Given a universe $\Omega$, estimating the size of the union of sets S_1, S_2,… S_M in a streaming model is a fundamental computational problem with a wide variety of applications. The holy grail in the field of streaming is to seek design of algorithms that achieve $(\varepsilon, \delta)$-approximation with $\poly(\log |\Omega|, \varepsilon^{-1}, \log \delta^{-1})$ space and update time complexity. Earlier investigations achieve algorithms with desired space and update time complexity for very restricted cases such as singletons (Distinct Elements problem), one-dimensional ranges, arithmetic progressions, and subcubes. But such techniques fail for many other simple structured sets. A prominent example is that of Klee’s Measure Problem (KMP), wherein every set $S_i$ is represented by an axis parallel rectangles in $d$-dimensional spaces. Despite an extensive prior work, the best known streaming algorithms for many of these cases, depend on the size of stream, and therefore the problem of whether there exists streaming algorithm for estimations of size of union of sets with $\poly(\log |\Omega|, \varepsilon^{-1}, \log \delta^{-1})$ space and update time complexity has remained open. In this work, we focus on the general family called Delphic sets (which allows {\em efficient} membership, sampling, and cardinality queries) and which captures several well-known problems including KMP, test coverage, and hypervolume estimation. The primary contribution of our work is to resolve the above-mentioned long standing open problem for Delphic sets.
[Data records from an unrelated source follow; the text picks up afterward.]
O 10.707 -5.775 -2.884
O 6.665 -5.467 -2.762
Tb 0.299 -0.575 -2.751
O 2.654 -1.284 -2.574
W 3.353 0.162 -1.698
O 4.593 -3.258 -1.406
O 8.615 -6.686 -1.176
Cu 5.432 -4.793 -0.455

One interstitial Zn atom (Cu8O64Tb8W16Zn, charge -3, atomic moments summing to 0.9 μB), loosely relaxed in r2SCAN:
97
Lattice="7.0945 -7.2313 -0.0018 -0.5415 -1.0973 -11.703 10.1492 3.1111 -5.8593" pbc="T T T"
Cu 11.315 -0.476 -17.104
O 8.062 1.492 -16.411
O 12.11 -2.05 -16.237
W 13.314 -5.384 -15.878
O 13.999 -3.948 -15.02
O 10.112 0.315 -14.704
O 6.015 0.616 -14.628
O 9.313 -2.401 -14.412
Tb 6.469 -1.738 -14.358
W 9.935 -0.972 -13.519
O 11.69 -1.62 -13.282
O 11.191 -4.308 -13.193
O 4.503 -1.55 -13.246
O 15.448 -5.229 -13.107
O 8.085 -0.633 -12.97
O 8.549 -5.077 -12.917
Cu 11.951 -5.873 -12.272
O 6.43 -2.99 -12.279
O 13.573 -3.137 -12.181
W 4.59 -3.109 -12.004
O 10.131 0.2 -11.854
Cu 8.194 -3.322 -11.781
W 11.813 -3.196 -11.846
W 8.402 -6.377 -11.693
O 9.855 -2.388 -11.691
W 8.168 0.951 -11.68
O 10.345 -6.979 -11.611
O 2.71 -2.311 -11.566
O 6.402 0.79 -11.286
Cu 15.191 -3.568 -11.246
O 6.519 -6.302 -11.113
O 11.891 -1.587 -10.559
O 4.863 -1.561 -10.476
O 4.773 -4.156 -10.396
O 11.51 -4.215 -10.41
O 8.769 2.053 -10.324
O 8.695 -5.089 -10.164
O 8.282 -0.633 -10.236
O 1.318 -0.611 -10.144
Zn 6.737 -4.516 -10.048
W 10.06 -1.231 -10.034
W 3.097 -1.206 -9.871
O 10.69 0.202 -9.152
Tb 6.383 -7.605 -9.105
Tb 6.274 -0.464 -9.094
O 13.871 -2.834 -8.859
O 3.672 0.221 -8.933
O 9.837 -2.487 -8.82
O 2.882 -2.547 -8.749
Tb 3.593 -4.866 -8.629
O 6.808 -2.823 -8.64
Tb 10.395 2.376 -8.56
O 13.026 -5.527 -8.546
Tb 10.321 -4.81 -8.534
O 5.935 -5.484 -8.377
W 13.663 -4.091 -7.662
O 15.429 -4.717 -7.421
O 7.975 -7.41 -7.28
O 8.415 -4.669 -7.273
W 6.492 -3.937 -7.256
O 12.128 -1.078 -7.29
O 7.875 -0.166 -7.311
O 5.24 -1.047 -7.186
O 11.834 -3.707 -7.1
O 4.562 -3.79 -6.94
O 10.366 -6.106 -6.295
Cu 1.718 -1.705 -6.278
Cu 8.633 -1.662 -6.273
O 10.247 1.069 -6.339
W 8.588 -6.206 -6.017
O 13.907 -2.885 -6.016
W 8.483 0.974 -5.975
W 5.095 -2.191 -5.82
W 11.983 -2.088 -5.841
O 6.515 1.749 -5.778
O 6.583 -5.4 -5.681
O 7.078 -2.8 -5.693
O 10.226 -2.245 -5.387
Cu 4.852 0.511 -5.39
O 3.254 -2.189 -5.266
O 8.69 -4.663 -4.568
O 1.198 0.01 -4.554
O 8.257 -0.029 -4.513
O 12.098 -3.653 -4.36
O 5.564 -0.97 -4.355
O 5.147 -3.68 -4.25
W 6.902 -4.262 -3.974
Tb 3.066 -3.302 -3.289
Tb 10.089 -3.486 -3.241
O 7.575 -2.855 -3.07
O 10.581 -5.752 -2.819
O 6.648 -5.569 -2.821
O 2.538 -1.283 -2.49
W 3.171 0.284 -1.56
O 4.592 -3.312 -1.454
O 8.34 -6.766 -1.137
Cu 5.48 -4.911 -0.499

One interstitial Zn atom (Cu8O64Tb8W16Zn, charge -1, atomic moments summing to 1 μB), loosely relaxed in r2SCAN:
97
Lattice="7.0945 -7.2313 -0.0018 -0.5415 -1.0973 -11.703 10.1492 3.1111 -5.8593" pbc="T T T"
Cu 11.314 -0.479 -17.09
O 8.058 1.488 -16.394
O 12.11 -2.051 -16.174
W 13.326 -5.36 -15.842
O 14.004 -3.924 -14.993
O 10.092 0.309 -14.694
O 6.025 0.619 -14.61
O 9.263 -2.4 -14.378
Tb 6.563 -1.717 -14.344
W 9.917 -0.973 -13.502
O 4.535 -1.656 -13.254
O 11.675 -1.598 -13.275
O 11.183 -4.294 -13.175
O 15.434 -5.241 -13.104
O 8.54 -5.113 -12.963
O 8.062 -0.64 -12.942
O 6.446 -3.049 -12.293
Cu 11.96 -5.844 -12.245
O 13.58 -3.047 -12.216
W 4.654 -3.136 -11.942
Cu 8.205 -3.363 -11.798
W 11.816 -3.181 -11.841
O 10.102 0.194 -11.844
W 8.435 -6.406 -11.737
O 9.86 -2.394 -11.678
O 3.283 0.216 -11.651
W 8.145 0.965 -11.659
O 2.781 -2.389 -11.551
Cu 15.178 -3.562 -11.278
O 6.385 0.802 -11.245
O 6.54 -6.314 -11.131
O 11.878 -1.573 -10.558
O 4.891 -1.592 -10.484
O 4.726 -4.161 -10.389
O 11.556 -4.2 -10.401
O 8.77 2.079 -10.327
O 8.734 -5.116 -10.215
O 1.347 -0.651 -10.177
O 8.274 -0.622 -10.222
Zn 6.777 -4.57 -10.104
W 10.033 -1.246 -10.014
W 3.116 -1.223 -9.878
Tb 6.402 -7.661 -9.111
Tb 6.261 -0.426 -9.064
O 10.688 0.173 -9.121
O 3.73 0.209 -8.981
O 6.878 -2.833 -8.788
O 13.847 -2.778 -8.806
O 9.835 -2.514 -8.82
O 2.917 -2.533 -8.716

In particular, we design the first streaming algorithm for estimation of $\left |\bigcup_{i=1}^{M} S_i\right |$ with $\poly(\log |\Omega|,$ $ \varepsilon^{-1}, \log \delta^{-1})$ space and update time complexity (independent of the $M$, the length of the stream) when each $S_i$ is a Delphic set. We further generalize our results to a larger family, called {\em approximate Delphic}, for which the size of a set can be known approximately but not exactly, thereby resolving two of the open problems of Meel, Vinodchandran, Chakraborty (PODS-21).}

In ACM Symposium on Principles of Database Systems (PODS)